The WebSocket API provides turn-level speech-to-text. You send audio data and receive events at the start and end of each turn. It's useful when every millisecond of processing time counts.

For regular live transcription, use Realtime instead.

How It Works

  1. Connect — Open a WebSocket connection to wss://api.reson8.dev/v1/speech-to-text/turns with an authentication header.
  2. Configure — Use query parameters to set the audio encoding and language.
  3. Stream audio — Send audio data as binary WebSocket frames.
  4. Receive turn events — The server emits events as JSON text frames: a turn start, a candidate end (with text), and either a confirmed end or a continuation.
  5. Close — Close the WebSocket connection when done.
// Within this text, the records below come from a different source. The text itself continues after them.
Surrogate-model predictions for possibly hypothetical materials (not simulated directly)

* MgNb3IrPdRh (P2/m): ML-DFT-r2SCAN shear modulus 70 GPa
* melt-quenched amorphous W96Pb4: ML-DFT-r2SCAN (remark: a learned potential made the glass) formation energy 0.46 eV/atom
* amorphous In40Ga39Al13Zn8 oxide: ML-r2SCAN+rVV10 (remark: a learned potential made the glass) density 5.73 g/cm³
* SiO2/HfO2 (amorphous, oxide dipole layer with Na/V = 50/50): ML-DFT-r2SCAN (remark: a learned potential made the glass; this method failed a lab check; the HfO2 is largely crystalline) threshold shift -1.096 V
* amorphous Hf58La32Si10 oxide: ML-r2SCAN+rVV10 (remark: a learned potential made the glass) density 7.67 g/cm³
* InSnSiN3 (P63): ML-r2SCAN+rVV10 energy of formation -0.44 eV per atom
* Ba2TiTe4 (P21/m): ML-DFT-HSE06 electronic permittivity 6.57
* Si3N4 (P31c), interstitial Si: ML-DFT-HSE06 (remark: further charges may be stable) transition level above valence band (+1/0) 3.74 eV
* tetragonal HfTi3Ru2 (P4/mmm, #123): ML-DFT-r2SCAN resistivity at 300 K 21.8 μΩ cm
* amorphous Al59Hf25Ti12C4 oxide: ML-r2SCAN+rVV10 (remark: a learned potential made the glass) density 5.22 g/cm³
* (100)-oriented cubic Na2Sr3V15O5 surface (Pm-3m, #221): ML-DFT-r2SCAN surface energy 0.75 J/m²
* orthorhombic ScBiS3 (Cmc21, #36): ML-r2SCAN+rVV10 estimated band gap 1.66 eV
* monolayer WSSe (Se side down) contacted by Tl(10-10): ML-r2SCAN+rVV10 unrelaxed work of separation 0.37 J/m²
* largely disordered Pb3Ti on an a-HfO2 substrate, with 2 O/nm² at the interface: ML-DFT-r2SCAN (remark: a learned potential made the glass) unrelaxed work of separation 2.05 J/m²
* BaHf4Co6BTeN2 (P-6m2): ML-DFT-r2SCAN plasma frequency 1.99 eV
* Pnma GdAlO3(100) on F-43m SiC(110): ML-r2SCAN+rVV10 with HSE06 band edges (remark: 4f levels left out) valence offset (film less substrate) -3.15 eV
* V4GeC2 (Cmcm): ML-DFT-r2SCAN estimated band gap 0.00 eV
* Pm-3m LaZn(100)/C2/c Y2MoO6(010) junction: ML-r2SCAN+rVV10 (remark: this method failed a lab check) work of separation 2.18 J/m²
* O in Ru at 600 K: ML-DFT-r2SCAN free energy of segregation to grain boundaries -1.46 eV
* Cmmm Ta5B6(010)/P-421m BaS3(001) junction: ML-r2SCAN+rVV10 (remark: this method failed a lab check) work of separation 2.94 J/m²
* monoclinic Rb3Al2Hg6Br21 (P21/c, #14): ML-r2SCAN+rVV10 hole mass 6.5 m_e
* crystalline TiNbN2 on an a-ZrO2 substrate: ML-DFT-r2SCAN (remark: a learned potential made the glass) unrelaxed work of separation 2.04 J/m²
* Fm-3m NiSi2(110)/Pm-3m Ca3SnO(110) stack: ML-r2SCAN+rVV10 with HSE06 band edges (remark: this method failed a lab check) electron barrier 0.66 eV
* tetragonal Ba4Zn3Co8Cu2Ag3 (P-4m2, #115): ML-DFT-r2SCAN plasma frequency 2.66 eV
* trigonal CeNbSbO6 (P-31c, #163): ML-r2SCAN+U mean electron mass 24.0 electron masses
* Hf5CuGe3 (P63/mcm): ML-DFT-r2SCAN bulk modulus 142 GPa
* I4/mcm Ta2Ni(110) on Pm-3m Ca3SnO(100): ML-r2SCAN+rVV10 with HSE06 band edges (remark: this method failed a lab check) electron barrier 0.61 eV
* monolayer MoTe2 contacted by 1T-TaSe2: ML-r2SCAN+rVV10 with HSE06 band edges (remark: this method failed a lab check) electron barrier 1.08 eV
* PbHfO3–K0.5Na0.5Ta0.75Nb0.25O3 heterointerface, (001) orientation, at the in-plane lattice constant of Ca0.5Pb0.5HfO3: an ML model of a dielectric-dependent hybrid + spin-orbit coupling (remark: this method failed a lab check) hole barrier from the first layer into the second 0.75 eV
* β-AlGaO3–β-Ga2O3 heterointerface, (010) orientation, at the in-plane lattice constant of β-Al0.5In0.5GaO3: an ML model of a dielectric-dependent hybrid + spin-orbit coupling (remark: this method failed a lab check) electron barrier from the first layer into the second -1.00 eV
* triclinic ZnIn2TeSe3 (P1, #1), selenium-site oxygen: ML-DD-RSH-CAM (remark: further charges may be stable) transition level above valence band (0/-1) 2.16 eV
* Ti8Mn3Al22Ag2Mo3 (I-4c2), (001) surface: ML-RPBE adsorption energy of CH3 by RPBE 0.55 eV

Output of a DFT surrogate for possibly hypothetical materials (not calculations).

According to ML-HSE06 with spin-orbit coupling where it matters, averaged at 300 K, over all directions, Hg2Te3Zn [Cc] has an average hole effective mass (HSE06) of 0.42 m_e.
According to ML-r2SCAN, F7Lu2Tl [Cmmm] has an effective hole mass of 4.1 m_e.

# Values estimated by a neural network for known or invented materials (not calculations)

According to ML-r2SCAN+rVV10, the S-terminated Ti₂SC(0001)/Rh(001) interface (remark: this method failed a lab check) has an ideal work of separation (W_sep) of 2.86 J m-2.

According to ML-r2SCAN+rVV10, the CaWO₄(001)/Co(0001) interface (remark: this method failed a lab check) has an ideal work of separation (W_sep) of 0.76 J m-2.

According to ML-r²SCAN, HgAlPSe [R3m] has an orientation-averaged linear expansion coefficient α(300 K) of 5.2 10⁻⁶/K.

According to ML-r²SCAN, a V_O⁰ center in PtSn₂O₆ [P4₂/mnm] (O-rich regime) has a formation energy E_f of 3.32 eV.

At the ML-r²SCAN level, a V_Ge⁰ center in germanium (Ge) [I4/mmm] (Ge-rich regime) shows a formation energy E_f of 1.70 eV.

At the ML-r²SCAN level, La₃AlO₆ [Cmc2₁] (remark: without LO-TO splitting) shows a highest optical phonon frequency at Γ of 724 cm⁻¹.

At the ML-r2SCAN+rVV10 level, the (11-20) surface of Zr₅Sn₃In [P6₃/mcm] shows a surface energy per unit area of 1.78 J m-2.

At the ML-r²SCAN level, melt-quenched amorphous Hf–Te–O (23.7 at.% Hf, 9.7 at.% Te and 66.7 at.% O) (remark: a learned potential made the glass) shows an εs of 17.9.

According to ML-r2SCAN+rVV10 with HSE06 band edges, tetragonal TaO₂(110)/cubic Cu₃NbSe₄(100) (remark: this method failed a lab check) has an n-SBH of 0.75 eV.

At the ML model of a dielectric-dependent hybrid with spin–orbit coupling level, La0.5Bi0.5InO3/K0.5Na0.5SbO3 on YIn0.75Lu0.25O3(001) (remark: this method failed a lab check) shows a conduction band offset (K₀.₅Na₀.₅SbO₃ relative to La₀.₅Bi₀.₅InO₃) of -3.05 eV.

At the ML-r²SCAN level, amorphous Si77Y23 oxynitride with 27% N (remark: a learned potential made the glass) shows an estimated band gap Eg including band-tail states of 3.70 eV.

At the ML-r²SCAN level, yttrium in copper at 550 K shows a Gibbs energy of GB segregation of -1.45 eV.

K₂TiF₆ (P6₃mc) by ML-HSE06 -> ε_∞ 2.11
LiTmThO₄ (Pnma) by ML-HSE06 -> ε_∞ 3.74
Estimates, from a fitted model

For each compound: ML-estimated bulk modulus [GPa]; ML-estimated Hill shear modulus [GPa]; ML-estimated highest phonon frequency [cm⁻¹]
CoCaSi$_3$, 100, 53, 414
GdAsPd, 100, 43, 194
EuTaTe4, 34, 16, 198
PbCrSe$_4$, 40, 18, 302
Sn(Ni3S4)2, 80, 41, 371
CrSe$_2$, 43, 27, 280
ZnO$_{0.3}$Se$_{0.7}$, 80, 32, 424
Cs5Se5Cl, 14, 6.7, 259
Nd0.95Tm0.05, 34, 17, 128
NaSrMg2F7, 71, 36, 569
IrAsS, 180, 110, 411
Ho$_2$As$_5$, 74, 42, 237
Nd2MgOsO6, 160, 65, 700
PrScCa$_2$O$_6$, 130, 68, 697
VZrYF, 90, 43, 365
Sn$_3$Li$_6$SrS$_{10}$, 36, 19, 428
Al$_2$TiBa$_4$P$_6$, 47, 28, 449
hexagonal Re$_3$LuO$_{12}$ [P6$_3$/m], 30, 17, 1073
Co3Sc3N, 140, 59, 535
Mo$_6$Ca$_9$LiPO$_{24}$, 120, 54, 940
Zr3Rh8Ta, 210, 90, 251
NiNbTe, 100, 43, 248
NbC$_{10}$, 200, 160, 1477
Ca$_{0.99}$Sr$_{0.01}$CO$_3$, 70, 34, 1524
Cd2CBr2O3, 34, 14, 1570
Re$_2$O, 340, 150, 446
Y$_{0.018}$Nb$_3$Sn$_{0.882}$, 160, 40, 209
Ca2TiO4, 140, 80, 693
TbSb2Pt, 100, 34, 180
Cl$_4$Tl$_2$Zn, 17, 7.1, 264
Mn$_7$Sc$_6$S$_{22}$, 57, 31, 418
tetragonal Li$_2$Mn$_{50}$ [P-4n2], 120, 71, 350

ML estimates for possibly hypothetical materials.

[ML-r²SCAN] LaCaScS4 (Imma, orthorhombic): cohesive energy = 5.38 eV/atom
[ML-r²SCAN] Ir5Pd (Cmmm, orthorhombic): localised surface plasmon Q factor (−ε_1/ε_2) for 633 nm light = 0.84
Under ambient conditions, platinum(II) fluoride has an ML-estimated bulk modulus of 100 GPa.
Under ambient conditions, K5ReN4 has an ML-estimated bulk modulus of 32 GPa.
Under ambient conditions, SeF6 has an ML-estimated bulk modulus of 7.4 GPa.
Under ambient conditions, TmVHgO5 has an ML-estimated bulk modulus of 80 GPa.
Formula  Theory  Remark  Work of separation [J/m²]
Si-terminated CoSi(111) (FeSi structure)–NiAl(110) interface  ML-r2SCAN+rVV10  this method failed a lab check  3.11
SiO2(101) (α-cristobalite structure)–V(110) interface  ML-r2SCAN+rVV10  this method failed a lab check  0.47
AlF3(01−12) (rhombohedral trifluoride structure)–TiN(001) interface  ML-r2SCAN+rVV10  this method failed a lab check  0.59
Ru(0001) on ScB2(10−11) (aluminium diboride structure)  ML-r2SCAN+rVV10  this method failed a lab check  4.22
{"formula": "InSe (0001) (R3m)/BaMoO₄ (001) (I4₁/a) interface", "xc": "ML-r2SCAN+rVV10 with HSE06 band edges", "valence band discontinuity ΔEv (positive if higher in InSe) [eV]": 2.32}
{"formula": "MgAl₂Se₄ (0001) (R-3m)/Ca₄Sb₂O (001) (I4/mmm) interface", "xc": "ML-r2SCAN+rVV10 with HSE06 band edges", "valence band discontinuity ΔEv (positive if higher in MgAl₂Se₄) [eV]": -1.60}
{"formula": "Sr₂In₂O₅ (100) (Ima2)/ZrOS (100) (P2₁3) interface", "xc": "ML-r2SCAN+rVV10 with HSE06 band edges", "valence band discontinuity ΔEv (positive if higher in Sr₂In₂O₅) [eV]": 0.54}
{"formula": "MgB₉N (0001) (R-3m)/Cu₂CdGeTe₄ (001) (I-42m) interface", "xc": "ML-r2SCAN+rVV10 with HSE06 band edges", "valence band discontinuity ΔEv (positive if higher in MgB₉N) [eV]": -0.56}
{"formula": "Cc Cu2GeS3(010) on Fm-3m Mg2Ge(111)", "xc": "ML-r2SCAN+rVV10 with HSE06 band edges", "valence band discontinuity ΔEv (positive if higher in Cu₂GeS₃) [eV]": -0.59}
{"formula": "Fm-3m LiCl(100) on I41/a BaMoO4(101), fit 2", "xc": "ML-r2SCAN+rVV10 with HSE06 band edges", "valence band discontinuity ΔEv (positive if higher in LiCl) [eV]": 0.32}
{"formula": "LaGaO₃ (001) (Pnma)/YPO₄ (100) (I4₁/amd) interface", "xc": "ML-r2SCAN+rVV10 with HSE06 band edges", "valence band discontinuity ΔEv (positive if higher in LaGaO₃) [eV]": 0.74}
{"formula": "GeTe (11-20) (R3m)/AgGaS₂ (101) (I-42d) interface", "xc": "ML-r2SCAN+rVV10 with HSE06 band edges", "valence band discontinuity ΔEv (positive if higher in GeTe) [eV]": 1.24}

See the API reference for full details on messages, fields, and error codes.

Sequence Diagram

sequenceDiagram
    Client->>Server: Create Connection (auth + query params)
    activate Server
    Client->>Server: Audio (binary)
    Server->>Client: Turn Start
    Client->>Server: Audio (binary)
    Server->>Client: Turn End Candidate (text)
    Client->>Server: Audio (binary)
    Server->>Client: Turn Continuation
    Client->>Server: Audio (binary)
    Server->>Client: Turn End Candidate (text)
    Client->>Server: Audio (binary)
    Server->>Client: Turn End
    Client->>Server: Audio (binary)
    Server->>Client: Turn Start
    Client->>Server: Close Connection
    deactivate Server

Audio Format Detection

When the encoding query parameter is set to auto (the default), the server automatically detects the audio format by reading the container headers at the start of the data. Most common formats (WAV, OGG, FLAC, WebM, etc.) are supported. If you are sending raw audio without container headers, set the encoding parameter explicitly (e.g., pcm_s16le for raw PCM, or mulaw / alaw for G.711 telephony audio) along with sample_rate and channels.

For streaming, you can use a container with an indefinite length (e.g., a WAV header with the data size set to the maximum value) and continuously append audio frames.

Reconnecting mid-stream

If you reconnect to the WebSocket and resume sending audio, the server will not be able to detect the format because the container headers are missing. Each new connection must start with a fresh audio stream that includes the headers. Alternatively, set the encoding parameter explicitly to bypass format detection entirely.

Language

The server auto-detects the language by default; pass the language query parameter to pin a specific one. See Languages for the supported set.

To decide which language to pin on future connections, set include_language=true to receive the detected language on each turn_end_candidate.

Ping / Pong

The server sends WebSocket ping frames at regular intervals to verify the connection is alive. This uses the built-in WebSocket ping/pong mechanism — clients must respond with a pong for every ping received. Most WebSocket libraries and browsers handle this automatically.

If a pong is not received in time, the server will close the connection.